Approaches of working capital investment
Based on the organizational policy and risk-return trade-off, working capital investment decisions are categorized into three approaches i.e. aggressive, conservative, and moderate.
- Aggressive: Here investment in working capital is kept at minimal investment in current assets which means the entity does hold a lower level of inventory, follows strict credit policy, keeps less cash balance, etc. The advantage of this approach is that a lower level of funds is tied to the working capital which results in lower financial costs but the flip side could be that the organization could not grow which leads to lower utilization of fixed assets and long-term debts. In the long run, firms stay behind the competitors.
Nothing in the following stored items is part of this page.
Crystal & Space group & System & Method & Remark & Result \\
\hline
Ag & Fm$\bar{3}$m & vacancy-mediated jump of one Nb solute atom into an adjacent vacant Ag site, jump distance 2.9 Å, fractional displacement (0, 0.5, 0.5) & r2SCAN + a wind-force scattering model & this method missed its lab check; not relaxed in its magnetic state & electron-wind coefficient K, the wind's effective charge times the resistivity (negative if pushed along the electron flow) (current along the jump) -727 μΩ cm \\
CuAl & C2/m & hop of a host Cu atom into an adjacent Cu vacancy, jump distance 2.63 Å, (Δx, Δy, Δz) = (-0.15, 0, -0.47) fractional, start: Cu on 4i, d$_{NN}$(Cu-Al) = 2.38 Å, end: Cu on 4i, d$_{NN}$(Cu-Al) = 2.49 Å, lattice angle β = 125° & r2SCAN + a wind-force scattering model & this method missed its lab check & electron-wind coefficient K, the wind's effective charge times the resistivity (negative if pushed along the electron flow) (current along the jump) -88 μΩ cm \\
Zr$_{2}$Si & I4/mcm & hop of a host Zr atom into an adjacent Zr vacancy, jump distance 3.17 Å, fractional displacement (0.18, 0.18, -0.5) & r2SCAN + a wind-force scattering model & this method missed its lab check; not relaxed in its magnetic state; its sign is often wrong in transition metals & electron-wind coefficient K, the wind's effective charge times the resistivity (negative if pushed along the electron flow) (current along the jump) 414 μΩ cm; electron-wind coefficient K, the wind's effective charge times the resistivity (negative if pushed along the electron flow) (current along c) 261 μΩ cm; electron-wind coefficient K, the wind's effective charge times the resistivity (negative if pushed along the electron flow) (current across c) 775 μΩ cm \\
Nb$_{3}$Al & Pm$\bar{3}$n & hop of a host Nb atom into an adjacent Nb vacancy, jump distance 3.18 Å, fractional displacement (-0.25, 0.5, -0.25) & LAK + a wind-force scattering model & the same calculation in r2SCAN missed its lab check; the lattice has imaginary phonons in one or more functionals; its sign is often wrong in transition metals & electron-wind coefficient K, the wind's effective charge times the resistivity (negative if pushed along the electron flow) (current along the jump) -42 μΩ cm \\
WSi$_{2}$ & I4/mmm & hop of a host W atom into an adjacent W vacancy, jump distance 3.21 Å, fractional displacement (0, -1, 0) & LAK + a wind-force scattering model & the same calculation in r2SCAN missed its lab check; the scattering model may not suit this case; its sign is often wrong in transition metals & electron-wind coefficient K, the wind's effective charge times the resistivity (negative if pushed along the electron flow) (current along the jump) -3022 μΩ cm \\
Au & Fm-3m & jump of one host Au atom into a neighboring Au vacancy, 2.92 Å jump with fractional vector 0, 0.5, 0.5 & r2SCAN + a wind-force scattering model & this method missed its lab check & electron-wind coefficient K, the wind's effective charge times the resistivity (negative if pushed along the electron flow) (current along the jump) -75 μΩ cm \\
W & Im-3m & jump of one solute Al atom into a neighboring W vacancy, 2.74 Å jump with fractional vector 0.5, 0.5, 0.5 & PBEsol + a wind-force scattering model & the same calculation in r2SCAN missed its lab check; the calculated sign isn't robust; its sign is often wrong in transition metals & electron-wind coefficient K, the wind's effective charge times the resistivity (negative if pushed along the electron flow) (current along the jump) 29 μΩ cm \\
CaSi & Cmcm & hop of a host Si atom into an adjacent Si vacancy, jump distance 3.9 Å, fractional displacement (0, 0, -1) & r2SCAN + a wind-force scattering model & this method missed its lab check & electron-wind coefficient K, the wind's effective charge times the resistivity (negative if pushed along the electron flow) (current along the jump) -412 μΩ cm \\
RhSi & Pnma & hop of a host Rh atom into an adjacent Rh vacancy, jump distance 3.09 Å, fractional displacement (0, -1, 0) & RPBE + a wind-force scattering model & the same calculation in r2SCAN missed its lab check; may be far off, as the crystal has few carriers; its sign is often wrong in transition metals & electron-wind coefficient K, the wind's effective charge times the resistivity (negative if pushed along the electron flow) (current along the jump) -120 μΩ cm \\
Nb & Im$\bar{3}$m & vacancy-mediated jump of one Ta solute atom into an adjacent vacant Nb site, jump distance 2.86 Å, fractional displacement (0.5, 0.5, 0.5) & r2SCAN + a wind-force scattering model & this method missed its lab check; its sign is often wrong in transition metals & electron-wind coefficient K, the wind's effective charge times the resistivity (negative if pushed along the electron flow) (current along the jump) 103 μΩ cm \\
Ni$_{2}$Al$_{3}$ & P$\bar{3}$m1 & hop of a host Ni atom into an adjacent Ni vacancy, jump distance 4.01 Å, fractional displacement (1, 1, 0) & RPBE + a wind-force scattering model & the same calculation in r2SCAN missed its lab check; its sign is often wrong in transition metals; the jump passes through an intermediate minimum & electron-wind coefficient K, the wind's effective charge times the resistivity (negative if pushed along the electron flow) (current along the jump) -326 μΩ cm \\
Al$_{3}$Ni & Pnma & hop of a host Al atom into an adjacent Al vacancy, Al(8d) → equivalent site, jump distance 2.72 Å, fractional jump vector (-0.34, 0.11, 0.27) & RPBE + a wind-force scattering model & the same calculation in r2SCAN missed its lab check; its sign is often wrong in transition metals & electron-wind coefficient K, the wind's effective charge times the resistivity (negative if pushed along the electron flow) (current along the jump) -114 μΩ cm \\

DFT results

Within r2SCAN+rVV10 with HSE06 band edges, Li_i in Y2Te3 [#166] (Δμ at the growth limit of lowest defect ΔH_f) is found to have a formation energy with Fermi level at valence band top (charge +1) of -0.76 eV and a formation energy with Fermi level at valence band top (charge 0) of 0.72 eV.
Within r2SCAN+rVV10 with HSE06 band edges, an Er-on-In substitution in In2AlAs3 [I-4m2, #119] (in the growth regime where the defect forms most readily) is found to have a formation energy with Fermi level at valence band top (charge 0) of 1.76 eV.
O_As in chalcopyrite-ordered InGaAs2 (Δμ at the growth limit of lowest defect ΔH_f) was studied in r2SCAN+rVV10 with HSE06 band edges (remark: further charges may be stable), where its formation energy with Fermi level at valence band top (charge +1) equals 1.54 eV, its formation energy with Fermi level at valence band top (charge 0) equals 2.20 eV, its formation energy with Fermi level at valence band top (charge -1) equals 2.79 eV and its formation energy with Fermi level at valence band top (charge -2) equals 4.60 eV.
Cl_O in Al2Ge2O7 [#15] (4e site at (0, 0.67, 0.25), most favorable growth conditions for the defect) was studied in r2SCAN with HSE06 band edges, where its formation energy with Fermi level at valence band top (charge +1) equals -1.61 eV and its formation energy with Fermi level at valence band top (charge -1) equals 6.60 eV.
Within r2SCAN+rVV10 with HSE06 band edges, N_Te in Cu2InGaTe2Se2 [#5] (Δμ at the growth limit of lowest defect ΔH_f) is found to have a formation energy with Fermi level at valence band top (charge 0) of 2.57 eV and a formation energy with Fermi level at valence band top (charge -1) of 2.60 eV.
O_S in MgMo3S4 [#2] (2i site at (0.4, 0.21, 0.14), under the growth conditions most favorable for the defect) was studied in r2SCAN with HSE06 band edges, where its formation energy with Fermi level at valence band top (charge 0) equals 1.20 eV, its formation energy with Fermi level at valence band top (charge -1) equals 3.25 eV and its formation energy with Fermi level at valence band top (charge -2) equals 5.56 eV.
Within r2SCAN+rVV10 with HSE06 band edges, Va_S in BaLaAuSeS2 [#63] (Δμ at the growth limit of lowest defect ΔH_f) (remark: further charges may be stable) is found to have a formation energy with Fermi level at valence band top (charge +2) of 0.94 eV, a formation energy with Fermi level at valence band top (charge +1) of 1.70 eV and a formation energy with Fermi level at valence band top (charge 0) of 2.23 eV.
Within r2SCAN with HSE06 band edges, N_S in olivine-type MgAl2S4 (4c site (0.42, 0.25, 0.29), most favorable growth conditions for this defect) (remark: further charges may be stable) is found to have a formation energy with Fermi level at valence band top (charge 0) of 2.58 eV and a formation energy with Fermi level at valence band top (charge -1) of 3.53 eV.
As_Ge in chalcopyrite MgGeSb2 (Δμ at the growth limit of lowest defect ΔH_f) was studied in r2SCAN+rVV10 with HSE06 band edges, where its formation energy with Fermi level at valence band top (charge +1) equals 0.94 eV, its formation energy with Fermi level at valence band top (charge 0) equals 1.48 eV and its formation energy with Fermi level at valence band top (charge -1) equals 2.33 eV.
Tb_Cd in CdInPS [#160] (Δμ at the growth limit of lowest defect ΔH_f) was studied in r2SCAN+rVV10 with HSE06 band edges, where its formation energy with Fermi level at valence band top (charge +1) equals 0.34 eV and its formation energy with Fermi level at valence band top (charge 0) equals 1.91 eV.
Within r2SCAN+rVV10 with HSE06 band edges, W_B in hexagonal BN (Δμ at the growth limit of lowest defect ΔH_f) is found to have a formation energy with Fermi level at valence band top (charge +3) of 2.50 eV, a formation energy with Fermi level at valence band top (charge +2) of 2.29 eV, a formation energy with Fermi level at valence band top (charge +1) of 3.31 eV, a formation energy with Fermi level at valence band top (charge 0) of 6.36 eV, a formation energy with Fermi level at valence band top (charge -1) of 10.12 eV and a formation energy with Fermi level at valence band top (charge -2) of 15.53 eV.
F_O in orthorhombic InVO4 (8f (0, 0.25, 0.05), growth conditions giving the lowest defect formation energy) was studied in r2SCAN with HSE06 band edges (remark: further charges may be stable), where its formation energy with Fermi level at valence band top (charge +1) equals -2.27 eV and its formation energy with Fermi level at valence band top (charge 0) equals 0.94 eV.
Within r2SCAN+rVV10 with HSE06 band edges, Va_S in I-Cu2WS4 (Δμ at the growth limit of lowest defect ΔH_f) is found to have a formation energy with Fermi level at valence band top (charge +1) of 2.61 eV, a formation energy with Fermi level at valence band top (charge 0) of 3.01 eV, a formation energy with Fermi level at valence band top (charge -1) of 5.29 eV and a formation energy with Fermi level at valence band top (charge -2) of 8.53 eV.
Within r2SCAN with HSE06 band edges, Li_Mg in cubic double perovskite Ba2MgWO6 (Δμ at the growth limit of lowest defect ΔH_f) is found to have a formation energy with Fermi level at valence band top (charge -1) of 1.62 eV.
Ge on Si's site in 3C-SiC [F-43m] (in the growth that favours it most) was studied in r2SCAN with HSE06 band edges, where its formation energy with Fermi level at valence band top (charge 0) equals 0.85 eV.
Va_Ge in Ge2TeSe [#160] (3a site at x = 0, y = 0, z = 0.17, growth conditions giving the lowest defect formation energy) was studied in r2SCAN+rVV10 with HSE06 band edges, where its formation energy with Fermi level at valence band top (charge 0) equals -0.08 eV, its formation energy with Fermi level at valence band top (charge -1) equals -0.07 eV and its formation energy with Fermi level at valence band top (charge -2) equals -0.03 eV.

- Conservative: In this approach of organizations use to invest high capital in current assets. Organizations use to keep inventory level higher, follow liberal credit policies, and cash balance as high as to meet any current liabilities immediately. The advantage of this approach is higher sales volume, increased demand due to liberal credit policy, and increase goodwill among the suppliers due to payment in a short time. The disadvantages are increase cost of capital, higher risk of bad debts, shortage of liquidity in long run to longer operating cycles.
- Moderate: This approach is in between the above two approaches. Under this approach, a balance between the risk and return is maintained to gain more by using the funds in a very efficient manner.